Society is changing. People are living longer, and often with fewer assets. To make ends meet, an increasing number of family members are moving in together.

Housing Arrangements

Before parents move in with their adult children, it’s important to first make sure there’s space for everyone. Sometimes, parents and children sell their current residences and combine their funds to buy a more suitable home that fits everyone’s needs. In other instances, people simply remodel their home or add on an extra suite of rooms with a separate entrance.

Remember to check zoning restrictions in your neighborhood to ensure such changes to homes are permitted.

Families should also work out the legalities of home ownership.

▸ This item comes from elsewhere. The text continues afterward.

4.8, 28.56], [-1.21, 6.82, 29.19], [0.14, 8.74, 29.87], [-4.46, 4.28, 30.38], [-3.25, 6.63, 30.7], [1.14, 8.15, 31.9], [3.06, 9.78, 32.43], [4.58, 3.97, 7.14], [5.63, 5.73, 8.23], [1.62, 1.6, 7.96], [2.99, 3.38, 8.82], [7.62, 5.36, 9.45], [-2.83, 7.46, 10.12], [-4.7, 9.18, 10.84], [5.98, 4.85, 11.46], [-7.48, 6.86, 12.31], [2.99, 2.45, 12.81], [-1.31, 10.61, 13.47], [-2.99, 6.29, 14.12], [-4.49, 8.12, 14.62], [-2.99, 10.12, 15.43], [4.3, 5.8, 16.09], [-5.98, 7.72, 16.75], [-1.5, 9.73, 17.56], [2.99, 5.32, 18.06], [-4.3, 7.23, 18.72], [-2.99, 9.15, 19.37], [4.49, 4.74, 19.87], [-5.98, 6.75, 20.68], [1.31, 2.43, 21.34], [2.99, 4.34, 22.0], [-4.49, 6.35, 22.81], [-2.99, 8.18, 23.31], [4.67, 3.86, 23.97], [5.98, 5.78, 24.62], [1.5, 1.37, 25.12], [2.99, 3.37, 25.93], [7.29, 5.29, 26.59], [-3.0, 7.21, 27.28], [-4.5, 9.24, 28.09], [6.01, 4.79, 28.58], [-7.27, 6.77, 29.06], [2.97, 2.41, 29.91], [-1.4, 10.57, 30.39], [-0.22, 0.56, 30.69], [-5.13, 7.88, 31.96], [-3.13, 9.35, 31.74], [-1.4, 3.97, 7.14], [-0.35, 5.73, 8.23], [4.61, 7.84, 7.96], [-2.99, 3.38, 8.82], [1.63, 5.36, 9.45], [0.16, 1.22, 10.12], [-1.71, 2.93, 10.84], [-0.0, 4.85, 11.46], [4.49, 6.86, 12.31], [-2.99, 2.45, 12.81], [1.68, 4.37, 13.47], [-0.0, 0.05, 14.12], [-1.5, 1.88, 14.62], [-0.0, 3.88, 15.43], [-1.68, 5.8, 16.09], [5.98, 7.72, 16.75], [1.5, 3.49, 17.56], [-2.99, 5.32, 18.06], [-1.31, 0.99, 18.72], [-0.0, 2.91, 19.37], [-1.5, 4.74, 19.87], [5.98, 6.75, 20.68], [4.3, 8.67, 21.34], [-2.99, 4.34, 22.0], [7.48, 6.35, 22.81], [-0.0, 1.94, 23.31], [-1.31, 3.86, 23.97], [-0.0, 5.78, 24.62], [4.49, 7.61, 25.12], [-2.99, 3.37, 25.93], [1.31, 5.29, 26.59], [-0.09, 1.03, 27.2], [-1.49, 3.07, 28.06], [0.03, 4.84, 28.6], [4.77, 6.77, 29.12], [-2.93, 2.46, 29.9], [1.52, 4.29, 30.45], [2.78, 6.66, 30.69], [-2.06, 1.73, 31.95], [0.03, 3.21, 32.24], [-0.59, 7.1, 48.86], [-1.09, 4.67, 47.9], [-2.09, 6.05, 45.72], [0.41, 5.71, 45.74], [-0.59, 7.09, 43.56], [-1.09, 4.67, 42.67], [-0.59, 7.09, 40.68], [-1.09, 4.67, 39.79], [-2.09, 6.05, 37.6], [0.4, 5.7, 37.64], [-0.58, 7.1, 35.46], [-1.07, 4.69, 34.45], [1.4, 4.32, 48.86], [0.9, 1.9, 47.9], [-0.09, 3.28, 45.72], [2.4, 2.93, 45.74], [1.4, 4.32, 43.56], [0.91, 1.89, 42.67], [1.4, 4.32, 40.68], [0.9, 1.89, 39.79], [-0.1, 3.28, 37.59], [2.4, 2.93, 37.62], [1.41, 4.32, 35.46], [0.91, 1.9, 34.45], [-5.58, 7.79, 48.86], [-6.07, 5.36, 47.9], [-7.07, 6.75, 45.72], [-4.58, 6.4, 45.74], [-5.58, 7.79, 43.56], [-6.07, 5.36, 42.67], [-5.58, 7.79, 40.68], [-6.08, 5.36, 39.79], [-7.07, 6.75, 37.59], [-4.58, 6.4, 37.61], [-5.56, 7.8, 35.4], [-6.1, 5.33, 34.44], [2.4, 9.18, 48.86], [1.9, 6.75, 47.9], [0.9, 8.13, 45.72], [3.4, 7.79, 45.74], [2.4, 9.17, 43.56], [1.9, 6.75, 42.67], [2.4, 9.17, 40.68], [1.9, 6.75, 39.79], [0.9, 8.13, 37.62], [3.39, 7.79, 37.64], [2.38, 9.17, 35.47], [1.92, 6.72, 34.56], [4.39, 6.4, 48.86], [3.89, 3.98, 47.9], [2.9, 5.36, 45.72], [5.39, 5.01, 45.74], [4.39, 6.4, 43.56], [3.9, 3.97, 42.67], [4.39, 6.4, 40.68], [3.89, 3.97, 39.79], [2.9, 5.36, 37.62], [5.39, 5.02, 37.65], [4.39, 6.4, 35.48], [3.92, 4.02, 34.5], [-2.58, 9.87, 48.86], [-3.08, 7.44, 47.9], [-4.08, 8.83, 45.72], [-1.59, 8.48, 45.74], [-2.58, 9.87, 43.56], [-3.08, 7.44, 42.67], [-2.59, 9.87, 40.68], [-3.08, 7.44, 39.79], [-4.09, 8.82, 37.6], [-1.59, 8.48, 37.64], [-2.59, 9.87, 35.49], [-3.03, 7.44, 34.5], [-3.58, 5.02, 48.86], [4.89, 8.83, 47.9], [-5.08, 3.97, 45.72], [-2.58, 3.63, 45.74], [-3.58, 5.01, 43.56], [4.89, 8.83, 42.67], [-3.58, 5.01, 40.68], [4.89, 8.83, 39.79], [-5.08, 3.97, 37.6], [-2.59, 3.63, 37.61], [-3.58, 5.01, 35.45], [4.83, 8.84, 34.47], [-1.59, 2.24, 48.86], [6.89, 6.06, 47.9], [5.89, 7.44, 45.72], [-0.59, 0.85, 45.74], [-1.59, 2.24, 43.56], [6.89, 6.05, 42.67], [-1.59, 2.24, 40.68], [6.88, 6.05, 39.79], [5.89, 7.45, 37.6], [-0.6, 0.86, 37.62], [-1.6, 2.24, 35.42], [6.87, 6.02, 34.52], [0.41, 11.95, 48.86], [-0.09, 9.52, 47.9], [-1.09, 10.91, 45.72], [1.4, 10.56, 45.74], [0.41, 11.95, 43.56], [-0.09, 9.52, 42.67], [0.4, 11.95, 40.68], [-0.09, 9.52, 39.79], [-1.09, 10.91, 37.62], [1.4, 10.56, 37.64], [0.38, 11.94, 35.46], [-0.14, 9.54, 34.54]], "relaxed_positions_A": [[1.59, 10.21, 7.14], [-6.33, 5.73, 8.23], [-1.37, 7.84, 7.96], [0.0, 9.62, 8.82], [-4.35, 5.36, 9.45], [3.15, 7.46, 10.12], [1.28, 9.18, 10.84], [-5.98, 4.85, 11.46], [-1.5, 6.86, 12.31], [0.0, 8.69, 12.81], [-4.3, 4.37, 13.47], [2.99, 6.29, 14.12], [1.5, 8.12, 14.62], [2.99, 10.12, 15.43], [-7.66, 5.8, 16.09], [0.0, 7.72, 16.75], [-4.49, 3.49, 17.56], [0.0, 11.56, 18.06], [1.68, 7.23, 18.72], [2.99, 9.15, 19.37], [1.5, 10.98, 19.87], [0.0, 6.75, 20.68], [-1.68, 8.67, 21.34], [0.0, 10.59, 22.0], [1.5, 6.35, 22.81], [2.99, 8.18, 23.31], [1.68, 10.1, 23.97], [-5.98, 5.78, 24.62], [-1.5, 7.61, 25.12], [0.0, 9.62, 25.93], [-4.67, 5.29, 26.59], [2.99, 7.19, 27.25], [1.53, 9.25, 27.99], [-5.97, 4.8, 28.56], [-1.22, 6.82, 29.2], [0.14, 8.74, 29.87], [-4.47, 4.28, 30.38], [-3.24, 6.59, 30.73], [1.16, 8.12, 31.89], [3.05, 9.76, 32.42], [4.58, 3.97, 7.14], [5.63, 5.73, 8.23], [1.62, 1.6, 7.96], [2.99, 3.38, 8.82], [7.62, 5.36, 9.45], [-2.83, 7.46, 10.12], [-4.7, 9.18, 10.84], [5.98, 4.85, 11.46], [-7.48, 6.86, 12.31], [2.99, 2.45, 12.81], [-1.31, 10.61, 13.47], [-2.99, 6.29, 14.12], [-4.49, 8.12, 14.62], [-2.99, 10.12, 15.43], [4.3, 5.8, 16.09], [-5.98, 7.72, 16.75], [-1.5, 9.73, 17.56], [2.99, 5.32, 18.06], [-4.3, 7.23, 18.72], [-2.99, 9.15, 19.37], [4.49, 4.74, 19.87], [-5.98, 6.75, 20.68], [1.31, 2.43, 21.34], [2.99, 4.34, 22.0], [-4.49, 6.35, 22.81], [-2.99, 8.18, 23.31], [4.67, 3.86, 23.97], [5.98, 5.78, 24.62], [1.5, 1.37, 25.12], [2.99, 3.37, 25.93], [7.29, 5.29, 26.59], [-3.0, 7.22, 27.28], [-4.5, 9.25, 28.11], [6.01, 4.79, 28.58], [-7.28, 6.77, 29.07], [2.97, 2.4, 29.93], [-1.39, 10.58, 30.38], [-0.18, 0.53, 30.77], [-5.12, 7.87, 31.98], [-3.1, 9.32, 31.69], [-1.4, 3.97, 7.14], [-0.35, 5.73, 8.23], [4.61, 7.84, 7.96], [-2.99, 3.38, 8.82], [1.63, 5.36, 9.45], [0.16, 1.22, 10.12], [-1.71, 2.93, 10.84], [-0.0, 4.85, 11.46], [4.49, 6.86, 12.31], [-2.99, 2.45, 12.81], [1.68, 4.37, 13.47], [0.0, 0.05, 14.12], [-1.5, 1.88, 14.62], [0.0, 3.88, 15.43], [-1.68, 5.8, 16.09], [5.98, 7.72, 16.75], [1.5, 3.49, 17.56], [-2.99, 5.32, 18.06], [-1.31, 0.99, 18.72], [0.0, 2.91, 19.37], [-1.5, 4.74, 19.87], [5.98, 6.75, 20.68], [4.3, 8.67, 21.34], [-2.99, 4.34, 22.0], [7.48, 6.35, 22.81], [0.0, 1.94, 23.31], [-1.31, 3.86, 23.97], [0.0, 5.78, 24.62], [4.49, 7.61, 25.12], [-2.99, 3.37, 25.93], [1.31, 5.29, 26.59], [-0.09, 1.03, 27.2], [-1.49, 3.07, 28.07], [0.03, 4.85, 28.6], [4.77, 6.78, 29.12], [-2.92, 2.47, 29.91], [1.52, 4.29, 30.44], [2.8, 6.63, 30.68], [-2.06, 1.73, 31.97], [0.03, 3.2, 32.23], [-0.6, 7.1, 48.88], [-1.09, 4.67, 47.92], [-2.09, 6.06, 45.74], [0.4, 5.71, 45.77], [-0.6, 7.09, 43.59], [-1.09, 4.67, 42.7], [-0.6, 7.1, 40.7], [-1.1, 4.67, 39.81], [-2.09, 6.05, 37.61], [0.4, 5.7, 37.64], [-0.58, 7.1, 35.47], [-1.07, 4.69, 34.44], [1.4, 4.32, 48.88], [0.9, 1.9, 47.92], [-0.1, 3.28, 45.74], [2.4, 2.94, 45.77], [1.4, 4.32, 43.59], [0.9, 1.89, 42.7], [1.4, 4.32, 40.7], [0.9, 1.89, 39.81], [-0.1, 3.28, 37.6], [2.4, 2.93, 37.63], [1.41, 4.32, 35.46], [0.91, 1.91, 34.44], [-5.58, 7.79, 48.88], [-6.08, 5.36, 47.92], [-7.08, 6.75, 45.74], [-4.58, 6.4, 45.77], [-5.58, 7.79, 43.59], [-6.08, 5.36, 42.7], [-5.58, 7.79, 40.7], [-6.08, 5.36, 39.81], [-7.07, 6.75, 37.59], [-4.59, 6.4, 37.62], [-5.55, 7.8, 35.39], [-6.1, 5.32, 34.43], [2.4, 9.18, 48.88], [1.9, 6.75, 47.92], [0.9, 8.14, 45.74], [3.39, 7.79, 45.77], [2.4, 9.17, 43.59], [1.9, 6.75, 42.7], [2.39, 9.18, 40.7], [1.9, 6.75, 39.81], [0.9, 8.13, 37.62], [3.39, 7.79, 37.65], [2.37, 9.17, 35.47], [1.92, 6.72, 34.56], [4.39, 6.4, 48.88], [3.89, 3.98, 47.92], [2.89, 5.36, 45.74], [5.39, 5.02, 45.77], [4.39, 6.4, 43.59], [3.89, 3.98, 42.7], [4.39, 6.4, 40.7], [3.89, 3.97, 39.81], [2.89, 5.36, 37.63], [5.39, 5.02, 37.65], [4.39, 6.4, 35.48], [3.91, 4.02, 34.5], [-2.59, 9.87, 48.88], [-3.09,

For example, Forbes.com advises against joint home ownership because financial and estate matters can get complicated later on.

Recognize Potential Problems Early

A U.S. News & World Report article advises that it's important to establish ground rules before parents move in with their children. Children and parents should address what issues are, and are not, up for discussion in their new living situation, such as dating lives, parenting styles or political views. Also cover day-to-day routines, such as the division of household chores, whether meals will be taken together or separately, and how each generation will maintain separate social lives.

Dr. Gloria Gutman, a professor of gerontology at Simon Fraser University in Vancouver, told Bankrate.com that she even recommends that adult children and parents take the step of putting their rules in writing.

Working out these issues can yield great results. Joshua Coleman, psychologist and author of “When Parents Hurt: Compassionate Strategies When You and Your Grown Child Don’t Get Along,” said to U.S. News & World Report, “There is a high potential for conflict, but there is a good potential for increased closeness.”

When Health Problems Are Involved

Taking care of a parent with a serious health issue can be a high-intensity situation for all parties involved. For Linda Ginn, who cares for her mother, a woman with dementia, the task hasn’t been easy. “It’s been a labor of love, but it’s a stressful love,” Ginn said in The Des Moines Register article. “It took us almost a year to really get into a routine.”

Helping an elderly parent requires some very critical decision making and planning. “It’s not as easy as ‘Come on in and move in,’” Anne Peters, a franchise owner of Home Instead Senior Care in West Des Moines told the paper. “It’s about making smart decisions and planning for those different scenarios that might come up.”

Think About the Benefits

Despite the hurdles adult children may face when their parents move back in, the living situation can have its benefits, U.S. News & World Report pointed out. Grandparents could help with childcare needs, or contribute to paying a household’s bills.

“We will probably see more of parents moving in with their children to combine households to cut down on costs,” Susan Newman, author of “Nobody’s Baby Now: Reinventing Your Adult Relationship With Your Mother and Father,” explained. “If you have a positive relationship with your parents and your spouse and children get along with your parents, economically it seems like it would make good sense.”